◆ **What this exercise asks**
A. According to the tuna salad text, what kind of lettuce was under the tuna salad that the writer first ordered in a restaurant not owned or operated by family or family friends?
B. List every ingredient that the tuna salad text gives under the heading "INGREDIENTS", with its amount where one is stated, and leave out the notes in parentheses.

◆ **Reading text**
⁂

Growing up, my Grandma Jo's tuna salad was always one of my favorite things. It was a staple in her arsenal of "on-call" foods that she would serve up in minutes.  Typically there would be sandwiches ready and waiting for my sisters and I when we would get home from school.  We'd sit at her kitchen table chomping away while she would buzz around us, talking to us about our days, prepping dinner and trying her best to help us with our homework.   One bite of this tuna takes me right back to that perfect place, but that's not the only reason I love it.  I love it because it's delicious as well as healthy!  I can remember the first time I ordered tuna salad in a restaurant that wasn't owned or operated by family or family friends.  I was surprised to get an ice-cream scooped mayonnaise tuna blob on iceberg lettuce!  You won't find that here, but I PROMISE, you won't be disappointed!

 

 

*This recipe is approved and adored by my proud midwestern mayonnaise loving husband.

 

** I went to my gal pal Paige's house for a cocktail party and she surprised me by serving scouts of this salad in an endive leaf with prosciutto, it was excellent and I am thoroughly jealous that I didn't think of it myself!

 

 

 

INGREDIENTS

1 Can of light tuna in oil (drain)

1 Stalk of Celery sliced thin (throw in some  leaves too, chop em up!)

1/4 Red onion, chopped

2 T Red Wine Vinegar

S & P

(If you want to go carb free, you can serve this on Arugula, if you want a sandwich, I LOVE this on toasted whole wheat or a lovely ciabatta!)

⁂

◆ **Dataset**

Task: estimate the r2SCAN+U result for monoclinic Ba2Ni2ClF7 (P2_1/m).
Answer: average vibrational frequency of the barium atoms 99 1/cm, average vibrational frequency of the nickel atoms 229 1/cm, average vibrational frequency of the chlorine atoms 169 1/cm and average vibrational frequency of the fluorine atoms 269 1/cm

Task: estimate the r2SCAN+rVV10 result for monoclinic CuSn2As3 (Cc).
Answer: first moment of the normalized phonon density of states 152 1/cm, equivalent Debye temperature for the first phonon frequency moment 292 K, largest gap in the phonon spectrum 0 1/cm, phonon zero-point energy EZP 28.3 meV per atom and heat capacity per unit mass at constant volume and 298 K 0.270 J g⁻¹ K⁻¹

Q: What does r2SCAN+rVV10 give for tetragonal CsCd4P3 (P4/mmm)?
A: The average vibrational frequency of the cesium atoms is 51 1/cm, the average vibrational frequency of the cadmium atoms is 91 1/cm and the average vibrational frequency of the phosphorus atoms is 221 1/cm.

Task: estimate the r2SCAN+U+rVV10 result for RbVCl3 (P63/mmc).
Answer: average vibrational frequency of the rubidium atoms 58 1/cm, average vibrational frequency of the vanadium atoms 215 1/cm and average vibrational frequency of the chlorine atoms 173 1/cm

Task: estimate the r2SCAN+rVV10 result for rhombohedral NaAcPo2 (R-3m).
Answer: average vibrational frequency of the sodium atoms 116 1/cm, average vibrational frequency of the actinium atoms 74 1/cm and average vibrational frequency of the polonium atoms 65 1/cm

Q: What does r2SCAN give for YScIrO6 (P-31c)?
A: The average vibrational frequency of the yttrium atoms is 160 1/cm, the average vibrational frequency of the scandium atoms is 265 1/cm, the average vibrational frequency of the iridium atoms is 200 1/cm and the average vibrational frequency of the oxygen atoms is 438 1/cm.

Q: What does r2SCAN+rVV10 give for monoclinic Cd3Se2S (Cc)?
A: The average vibrational frequency of the cadmium atoms is 99 1/cm, the average vibrational frequency of the selenium atoms is 150 1/cm and the average vibrational frequency of the sulfur atoms is 247 1/cm.

Task: estimate the r2SCAN+rVV10 result for trigonal Nb3SeBr7 (P3m1).
Answer: average vibrational frequency of the niobium atoms 204 1/cm, average vibrational frequency of the selenium atoms 190 1/cm and average vibrational frequency of the bromine atoms 135 1/cm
Computed values

An O atom (of a hydroxyl; neighbours Zn at 2.20 Å (which has 4 O), In at 2.21 Å (5 O), In at 2.26 Å (5 O); H at 0.975 Å; 0.97 Å from the defect) at interstitial H (charge +1; as a hydroxyl; nearest metals Zn at 2.6 Å, In at 2.6 Å, In at 2.7 Å, Zn at 2.9 Å and Zn at 3.1 Å) in low-density amorphous InGaZnO<sub>4</sub> (5.24 g/cm³) was studied in HSE06 ΔSCF on r2SCAN geometries (remark: a learned potential made the glass; without the cell's charged background, about 0.2 eV higher per unit of positive charge), where its O 1s XPS binding energy shift vs. the mean over O atoms in the defect-free film equals 2.10 eV.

Simulation summary

| formula | symmetry | functional | E_f [eV per atom] |
|---|---|---|---|
| magnesium manganese antimonide (MgMn2Sb2) | P-3m1 | DFT-r2SCAN | -0.3 |
| LiPd2In intermetallic | Fm-3m | DFT-r2SCAN | -0.6 |
| BaCd intermetallic | Pm-3m | r2SCAN+rVV10 | -0.3 |
| BaBi2Sb | P42/mmc | DFT-r2SCAN | -0.3 |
{"formula": "tetragonal ZnCaRb2F6", "sg": "P4/mmm, No. 123", "xc": "LDA", "volume [Å³ per atom]": 14.8}
{"formula": "TlSe-type GaInSe2", "case": "-3% (100) biaxial strain", "xc": "rVV10", "volume [Å³ per atom]": 25.9}
{"formula": "rhombohedral BiSb", "sg": "R3m, No. 160", "xc": "PBE+D3(BJ)", "volume [Å³ per atom]": 32.3}
{"formula": "rhombohedral Zn2Cd2HgS5", "sg": "R3m, No. 160", "xc": "CHGNet 0.3.0 (machine-learned potential)", "volume [Å³ per atom]": 23.8}
{"formula": "monoclinic Ti3ZrGe4Si4", "sg": "C2, No. 5", "case": "under uniaxial strain of +1% in the [001] direction", "xc": "r2SCAN", "volume [Å³ per atom]": 15.7}
{"formula": "NaCl-type YAs", "experimental value": "volume = 24.21 Å³/atom (diffraction)", "xc": "CHGNet 0.3.0 (machine-learned potential)", "volume [Å³ per atom]": 24.8}
{"formula": "orthorhombic Sn4Pd", "sg": "Ccce, No. 68", "experimental value": "volume = 23.55 Å³/atom (diffraction)", "xc": "PET-OMat-S (machine-learned potential)", "volume [Å³ per atom]": 24.9}
{"formula": "4H-ZnS", "experimental value": "volume = 19.81 Å³/atom (4-layer polytype, diffraction)", "xc": "LDA", "volume [Å³ per atom]": 18.6}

⁂

◆ **Task-by-task results**
A. It was iceberg lettuce.

B.
- 1 Can of light tuna in oil
- 1 Stalk of Celery sliced thin
- 1/4 Red onion, chopped
- 2 T Red Wine Vinegar
- S & P